Miller parle du départ de Famuyiwa...
“These processes are complicated, and I think it can—from afar—appear to be, as you say, something interpersonal or dramatic. That is rarely the case. These are groups of people taking the development of projects extremely seriously, and the teams are changing all the time. There’s often a lot of flux in who the team of the production of a film is before that production starts, and in this case, you hear about it, because it’s a critical figure—the directors that have been coming on and leaving. For me, it’s sort of a tragic relay race, and we’ve had a couple really incredible people carry this baton, and their marks are left on that baton, and the work that they’ve given to the project will certainly be represented in whatever the final product comes to be.”
de Geoff Johns...
“Yes, he’s a good guy to have around.

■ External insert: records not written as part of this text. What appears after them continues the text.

Estimates, from a fitted model

# ML-estimated band-gap energy [electronvolts]
Hf0.99Zr0.01O2 | 5.70
BiF0.25Br0.75 | 0.51
K3GdTe4Se3 | 1.03
NaSbAs2S6 | 1.96
ZnMn0.8Cd1.2O4 | 1.95
Pb0.95Sr0.05Te0.6Se0.35S0.05 | 0.36
Cs1.5K0.5CdSn3Se8 | 2.00
Ba2ZnSe5 | 1.91
As2OsO2F14 | 3.23
Tb0.9Y0.1H3 | 2.46
Ni2NF | 2.40
K2Mg6Se5S2 | 3.44
RbSnP | 1.00
K1.8Rb0.2Pd3Se4 | 1.32
AgGdO2 | 3.64
SbOBr0.61Cl0.39 | 2.93
Pd0.26Ni0.74O (P42/mmc) | 1.82
Cs2CuI4 | 2.09
Al0.04Ga0.96N | 3.42
Gd2O0.08N0.92Cl3 | 4.15
Ta3Se2NO12 | 3.74
Zn2MoSO7 | 4.35
Ag3SBr0.6I0.4 | 1.03
Sr0.7Hg0.3Se | 2.10
CaF3 | 3.38
Cs2Mn2Se3O12 | 2.97
CaMnH9 | 2.84
Ca6Ti0.1Sn0.9O8 | 4.79
CuInSe1.83Te0.17 (I-42d) | 0.95
RbYCdSe3 | 2.53
Eu2GaCrO6 | 2.34
Rb1.54Ti6.4Cu1.6O16 | 2.07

He keeps us full of information and he keeps us from making ignorant mistakes that would upset the fans across the world because you pretty much can’t get someone with a deeper knowledge of this universe than Geoff Johns.”
et de son personnage...
“I mean I’ve been investigating and composing the character since the moment I started considering doing the screen test. Fortunately, a lot of that research is extremely fun and involves reading Flash Comics and other comics from the world of DC, The Brave and the Bold, and I’m really interested in the early history and some of my favorite stuff is Silver Age. Even the Golden Age and the Jay Garrick stuff, the original Flash. It’s just so fascinating, so endlessly compelling. It’s such an incredible set-up for exploration, all these fascinating concepts in physics, in mysticism, in fantasy… he can go anywhere. He’s that figure of the DC pantheon who transcends the realms, sort of like Hermes or Mercury before him in the respective Greek and Roman mythologies that the character’s (creator) Gardner Fox clearly very much based (him on).”